Hilton net gets strong push from acquisition
The hotel company posts a 13% jump in quarterly profit
LOS ANGELES » Hilton Hotels Corp. reported strong earnings growth yesterday in the second quarter as it prepared to be acquired by the Blackstone Group.
The worldwide hotel and resort company, which has a presence in Hawaii, reported net income of $165 million, or 40 cents a share, for the quarter ended June 30, up from $144 million, or 35 cents per share, in the same period last year.
Revenue increased to $2.085 billion from $2.005 billion in the year-ago period.
Excluding one-time items, earnings per share increased to 38 cents for the quarter, the company said.
The results beat expectations from analysts, who had been looking for earnings of 33 cents per share and revenue of $2.07 billion, according to Thomson Financial.

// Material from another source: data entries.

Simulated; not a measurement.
{"formula": "Cu2TiSe3", "space_group": "C2/m", "property": "phonon spectrum", "method": {"name": "harmonic phonons by finite displacements in r²SCAN", "program": "The DFT code for the forces and phonopy 4.13 for the interpolation, with our own scripts for the force constants and sums", "known_error": "In our tests of r²SCAN on insulators without moments, the highest optical frequency at Γ, without any longitudinal shift, was typically 1.3% from the measured one (91 crystals) and the entropy at 298 K 1.2% (62), with nine in ten within about 6 and 4%, but one soft polar mode was 30% too low."}, "notes": ["The force constants are from frozen waves at 6 distinct wavevectors, on a superlattice that is at least 7 Å across.", "The LO–TO splitting is from Born charges and ε∞ found by perturbation theory with r²SCAN.", "The optical frequencies at Γ are without the shift of the longitudinal modes.", "On a superlattice under 10 Å across the displacements may be off by 5% or more, since it has few of the long waves on which they rest.", "The sums over the modes are given whether or not the crystal survives to each temperature, and leave out anharmonicity and thermal expansion.", "An instability between the calculated wavevectors could be missed, as could a weak one to a uniform strain.", "The Debye temperature is that of a Debye spectrum with the same mean frequency, and can lie far from the usual one, which rests on the sound waves.", "The dispersion's lines are in the reciprocal axes of the conventional cell, and run from Γ up to the wave that doubles the primitive cell. A point with * is interpolated, which is least sure for the lowest branches, and can make a real mode imaginary. At ζ = 0 the longitudinal modes have their shift for that direction. On a superlattice under 10 Å across, a low mode with * can be off by half or more, as one was in our test of HfVGe.", "Wavevectors q are in the reciprocal axes of the conventional cell.", "The remaining notes are on the crystal's structure and ground state.", "r²SCAN puts Cu's and Ag's filled d levels too high, so such a compound's gap is typically 0.6 to 1.1 eV too narrow, and can close."], "structure": {"cell": {"a": 18.724, "b": 3.758, "c": 6.691, "beta": 95.09}, "sites": [["Cu", "4i", 0.0418, 0, 0.1635], ["Cu", "4i", 0.2898, 0, 0.5626], ["Ti", "4i", 0.3532, 0, 0.9427], ["Se", "4i", 0.0901, 0, 0.8431], ["Se", "4i", 0.2448, 0, 0.2107], ["Se", "4i", 0.4172, 0, 0.6409]], "relaxed_in": "r²SCAN", "starting_structure": "a calculated one, made by putting other elements into a structure from the Materials Project or the Crystallography Open Database and relaxing it with the learned potential PET-OMat"}, "values": {"has_imaginary_modes": false, "highest_frequency_cm-1": 329, "optical_frequencies_at_gamma_cm-1": [49, 54, 67, 69, 86, 96, 97, 116, 118, 125, 127, 133, 139, 144, 158, 162, 171, 181, 182, 193, 197, 198, 200, 205, 209, 211, 213, 216, 231, 266, 278, 300, 319], "highest_longitudinal_frequency_at_gamma_cm-1": 328, "frequencies_at_zone_boundary_cm-1": {"q = (1, 0, 0)": [28, 30, 39, 46, 56, 68, 80, 83, 94, 94, 98, 120, 125, 127, 131, 137, 144, 160, 161, 171, 176, 181, 196, 198, 199, 203, 204, 207, 211, 212, 223, 226, 278, 279, 307, 311], "q = (0, 0, 1/2)": [35, 40, 51, 58, 62, 72, 76, 88, 90, 95, 106, 119, 122, 125, 126, 140, 152, 159, 164, 167, 183, 183, 188, 195, 196, 199, 204, 207, 211, 214, 227, 227, 264, 268, 301, 329], "q = (1, 0, 1/2)": [43, 45, 47, 57, 66, 70, 76, 89, 94, 96, 104, 116, 119, 120, 139, 140, 150, 156, 164, 167, 175, 181, 193, 196, 196, 198, 204, 210, 212, 213, 222, 230, 265, 269, 310, 319], "q = (1/2, 1/2, 0)": [61, 62, 78, 82, 85, 86, 106, 111, 111, 123, 131, 133, 135, 136, 151, 151, 155, 156, 167, 167, 174, 175, 184, 193, 201, 203, 204, 205, 214, 226, 229, 229, 258, 268, 297, 299], "q = (1/2, 1/2, 1/2)": [61, 64, 75, 78, 83, 83, 101, 109, 110, 121, 121, 125, 132, 132, 152, 152, 154, 156, 165, 166, 185, 188, 195, 196, 198, 199, 204, 206, 215, 226, 228, 228, 257, 267, 301, 302]}, "dispersion_cm-1": {"(ζ, 0, 0)": {"ζ = 0": [0, 0, 0, 49, 54, 67, 69, 86, 96, 97, 117, 118, 125, 127, 133, 139, 144, 158, 162, 171, 181, 182, 193, 197, 198, 200, 206, 209, 211, 213, 216, 231, 278, 279, 300, 319], "ζ = 1/2*": [17, 19, 40, 45, 55, 55, 79, 84, 95, 97, 109, 119, 125, 127, 132, 138, 144, 159, 162, 171, 179, 181, 196, 197, 199, 199, 207, 207, 211, 213, 219, 229, 278, 279, 302, 316], "ζ = 1": [28, 30, 39, 46, 56, 68, 80, 83, 94, 94, 98, 120, 125, 127, 131, 137, 144, 160, 161, 171, 176, 181, 196, 198, 199, 203, 204, 207, 211, 212, 223, 226, 278, 279, 307, 311]}, "(0, ζ, 0)": {"ζ = 0": [0, 0, 0, 49, 55, 67, 69, 86, 96, 97, 116, 118, 127, 133, 136, 139, 144, 158, 162, 171, 181, 182, 193, 197, 200, 205, 209, 209, 211, 216, 231, 251, 266, 278, 300, 319], "ζ = 1/2*": [61, 62, 79, 82, 84, 87, 106, 110, 111, 123, 130, 134, 135, 136, 151, 152, 155, 156, 166, 168, 174, 175, 184, 193, 202, 203, 204, 205, 214, 227, 228, 230, 258, 268, 297, 299], "ζ = 1": [28, 30, 39, 46, 56, 68, 80, 83, 94, 94, 98, 120, 125, 127, 131, 137, 144, 160, 161, 171, 176, 181, 196, 198, 199, 203, 204, 207, 211, 212, 223, 226, 278, 279, 307, 311]}, "(0, 0, ζ)": {"ζ = 0": [0, 0, 0, 49, 54, 67, 69, 86, 96, 97, 116, 118, 125, 127, 133, 139, 144, 158, 162, 171, 182, 184, 194, 197, 198, 200, 205, 209, 211, 213, 217, 231, 267, 278, 300, 328], "ζ = 1/4*": [24, 26, 44, 50, 56, 63, 80, 85, 93, 96, 109, 121, 121, 128, 134, 135, 150, 158, 164, 168, 176, 189, 191, 196, 198, 201, 203, 205, 211, 213, 223, 229, 265, 273, 300, 328], "ζ = 1/2": [35, 40, 51, 58, 62, 72, 76, 88, 90, 95, 106, 119, 122, 125, 126, 140, 152, 159, 164, 167, 183, 183, 188, 195, 196, 199, 204, 207, 211, 214, 227, 227, 264, 268, 301, 329]}}, "density_of_states": {"bin_width_cm-1": 20, "percent_of_modes": [0, 1, 5, 9, 7, 8, 11, 9, 8, 11, 11, 8, 3, 3, 1, 4, 0]}, "mean_frequency_cm-1": 161, "mean_frequency_by_element_cm-1": {"Cu": 139, "Ti": 218, "Se": 157}, "debye_temperature_of_the_mean_frequency_K": 310, "widest_gap_cm-1": 18, "branch_groups": [{"branches": 34, "range_cm-1": [0, 279], "kinetic_energy_percent": {"Se": 51, "Cu": 35, "Ti": 14}}, {"branches": 2, "range_cm-1": [297, 329], "kinetic_energy_percent": {"Ti": 68, "Se": 26}}], "zero_point_energy_meV_per_atom": 30.0, "vibrational_free_energy_meV_per_atom": {"50 K": 29, "100 K": 25, "200 K": 5, "298 K": -25, "600 K": -163, "1000 K": -405}, "vibrational_entropy_J_per_K_mol_atoms": {"50 K": 3.8, "100 K": 12.0, "200 K": 25.5, "298 K": 34.6, "600 K": 51.5, "1000 K": 64.2}, "isochoric_heat_capacity_J_per_K_mol_atoms": {"50 K": 7.5, "100 K": 16.2, "200 K": 22.0, "298 K": 23.5, "600 K": 24.6, "1000 K": 24.8}, "isochoric_specific_heat_at_298_K_J_per_g_K": 0.343, "mean_on_site_force_constant_N_per_m": {"Cu": 87, "Ti": 150, "Se": 132}, "rms_displacement_along_one_axis_at_298_K_Å": {"Cu": 0.115, "Ti": 0.091, "Se": 0.092}, "rms_displacement_along_one_axis_at_0_K_Å": {"Cu": 0.049, "Ti": 0.045, "Se": 0.041}, "rms_displacement_by_axis_at_298_K_Å": {"Cu": {"a": 0.116, "b": 0.119, "c": 0.111}, "Ti": {"a": 0.088, "b": 0.094, "c": 0.091}, "Se": {"a": 0.093, "b": 0.093, "c": 0.09}}}, "ground_state": {"method": "r²SCAN", "program": "dft", "energy_above_hull_meV_per_atom": 0, "magnetic_order": "none"}, "notes_on_the_results": {"notes": ["The zone's boundary is listed only where a wave doubles the cell. The softest mode there has 53% of its kinetic energy on Se and 38% on Cu, and moves the atoms mostly along b. Cu moves furthest."]}, "run_times": {"this_property": ["r²SCAN single point, 97 runs: from 18 s (12 atoms, 216 k-points) to 2.3 min (24 atoms, 108 k-points) on 16 vCPUs, summing to 82 min.", "r²SCAN DFPT permittivity and Born charges with their ground state (12 atoms, 160 k-points, 270-point k-mesh for the density and further k-points of its own for the field's response): 9 s on one H100 GPU.", "phonopy, phonon spectrum and thermal properties from given force constants (12 atoms): 5 s on 4 vCPUs (AMD EPYC).", "phonopy, phonon density of states from given force constants (12 atoms): 3 s on 4 vCPUs (AMD EPYC).", "phonopy, phonon dispersion from given force constants (12 atoms): 2 s on 4 vCPUs (AMD EPYC).", "Together these used 22 vCPU-hours and 9 s of an H100."]}}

{"50 to 650 °C": "no growth of Mo, with solid MoO2 favoured"}, "°C": [100, 150, 200, 250, 300, 350, 400], "Mo in a cycle": [0, 0, 0, 0, 0, 0, 0], "Mo from the precursor alone": [0, 0, 0, 0, 0, 0, 0], "at_400_°C_where_the_cycles_give_no_growth": {"left_on_each_nm2": {"O*": 15}}}, "optB88-vdW": {"outcomes": {"50 to 650 °C": "no growth of Mo, with solid MoO2 favoured"}, "°C": [100, 150, 200, 250, 300, 350, 400], "Mo in a cycle": [0, 0, 0, 0, 0, 0, 0], "Mo from the precursor alone": [0, 0.0053, 0.33, 0.12, 0.073, 0.081, 0.076], "the same if its residues can form solids": [0, 0, 0.068, 0.03, 0.069, 0.097, 0.091], "at_400_°C_where_the_cycles_give_no_growth": {"left_on_each_nm2": {"O*": 16}}}, "RPBE": {"outcomes": {"50 to 650 °C": "no growth of Mo, with solid Mo4O11 favoured"}, "°C": [100, 150, 200, 250, 300, 350, 400], "Mo in a cycle": [0, 0, 0, 0, 0, 0, 0], "Mo from the precursor alone": [0, 0, 0, 0, 0, 0, -2.0], "at_400_°C_where_the_cycles_give_no_growth": {"left_on_each_nm2": {"O*": 14}}}, "rev-vdW-DF2, if every adsorbate crowds every other": {"50 to 650 °C": "no growth of Mo, with solid MoO2 favoured"}, "rev-vdW-DF2, if a metal atom can join or leave the film with one halogen, as at a kink": {"50 to 650 °C": "no growth of Mo, with solid MoO2 favoured"}}, "one_simulated_cycle": {"about": "Cycle 3 of rev-vdW-DF2's simulation at 400 °C, on each nm². Only the largest amounts are given.", "doses": [{"dose": "MoOCl3", "gases_given_off_less_taken_up": {"O2(g)": 0.0088}, "left_after_its_purge": {"O*": 15}}, {"dose": "O2", "gases_given_off_less_taken_up": {"O2(g)": -0.05}, "left_after_its_purge": {"O*": 15}}, {"dose": "CH3OH", "gases_given_off_less_taken_up": {"O2(g)": 0.041}, "left_after_its_purge": {"O*": 15}}]}, "simulated_window_up_to_400_°C": {"rev-vdW-DF2": "none", "r²SCAN+rVV10": "none", "optB88-vdW": "none", "RPBE": "none", "agreement": "No functional has one.", "rev-vdW-DF2, if every adsorbate crowds every other": "none", "rev-vdW-DF2, if the steps whose tops weren't found have no barrier": "none", "rev-vdW-DF2, if a metal atom can join or leave the film with one halogen, as at a kink": "none"}}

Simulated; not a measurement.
{"formula": "Sr2SnO(PO4)2", "space_group": "C2/c", "property": "band gap under pressure", "method": {"name": "r²SCAN, from cells of slightly less and more volume with the shape and atoms relaxed, at 0 K", "program": "dft", "known_error": "In our tests of r²SCAN on nine mostly stiff crystals without moments, the gap's dE/d ln V was on average 1.0 eV from the measured one and its dE/dP 7 meV per GPa, though a soft crystal's error per GPa can be many times that."}, "notes": ["The slopes leave out spin–orbit coupling, which can change them.", "The remaining notes are on the crystal's structure and ground state.", "The gap in r²SCAN is typically 20 to 30% too narrow, by our tests."], "values": {"gap_slope_with_pressure_meV_per_GPa": 75.1, "gap_slope_with_log_volume_eV": -7.68, "least_direct_gap_slope_with_log_volume_eV": -7.78, "hydrostatic_bulk_modulus_GPa": 102}, "structure": {"cell": {"a": 7.436, "b": 16.054, "c": 6.966, "beta": 121.38}, "sites": [["Sr", "4e", 0, 0.1251, 0.25], ["Sr", "4e", 0, 0.5398, 0.25], ["Sn", "4c", 0.25, 0.25, 0], ["P", "4e", 0, 0.337, 0.25], ["P", "4e", 0, 0.926, 0.25], ["O", "4e", 0, 0.6973, 0.25], ["O", "8f", 0.1091, 0.1324, 0.9617], ["O", "8f", 0.1113, 0.3923, 0.4586], ["O", "8f", 0.1574, 0.2765, 0.2347], ["O", "8f", 0.1688, 0.0212, 0.7497]], "relaxed_in": "r²SCAN", "starting_structure": "a guess, made by putting other elements into another crystal's structure, and relaxing or resizing it with learned potentials"}, "ground_state": {"method": "r²SCAN", "program": "dft", "energy_above_hull_meV_per_atom": 0, "band_gap_eV": 4.42, "band_gap_with_spin_orbit_eV": 4.43, "magnetic_order": "none"}, "notes_on_the_results": {"notes": ["With 2% less and more volume (steps of 0.02 in ln V), and the shape and atoms relaxed, the pressure changes by +2.15 and −1.94 GPa, which is a bulk modulus of 102 GPa. Each 1% of volume changes a by 0.27%, b by 0.23% and c by 0.52%, and the angles too.", "The r²SCAN gap changes by +152 meV when squeezed and by −156 meV when stretched, so dE/d ln V is −7.68 eV and dE/dP is 75.1 meV per GPa.", "The least direct gap changes by +154 meV when squeezed and by −157 meV when stretched, so its dE/d ln V is −7.78 eV and its dE/dP is 76.1 meV per GPa."]}, "run_times": {"this_property": ["r²SCAN relaxation in a fixed cell, 7 runs (28 atoms, 120 k-points): from 22 s (2 steps) to 38 s (6 steps) on 16 vCPUs (AMD EPYC), summing to 3.3 min.", "r²SCAN single point with band energies, 3 runs (28 atoms, 36 k-points, bands at 48 k-points): 12 to 15 s each on 16 vCPUs (AMD EPYC), summing to 40 s.", "Together these used 63 vCPU-minutes."]}}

Worldwide, revenue per available room, a key measure in the lodging industry, grew 8.9 percent due to rate increases and strong demand, the company said.
Management and franchise fees increased 16 percent to $201 million in the quarter. Revenue and profit also increased at the hotels owned by the company.
"Our operations continue to be very strong across the board," Matthew J. Hart, Hilton's president and chief operating officer said.
In the second quarter, the company added 71 properties and 9,436 rooms to its system, including new Hilton hotels in Dallas, New Orleans, Limerick, Ireland, Venice, Italy, and Valencia, Spain.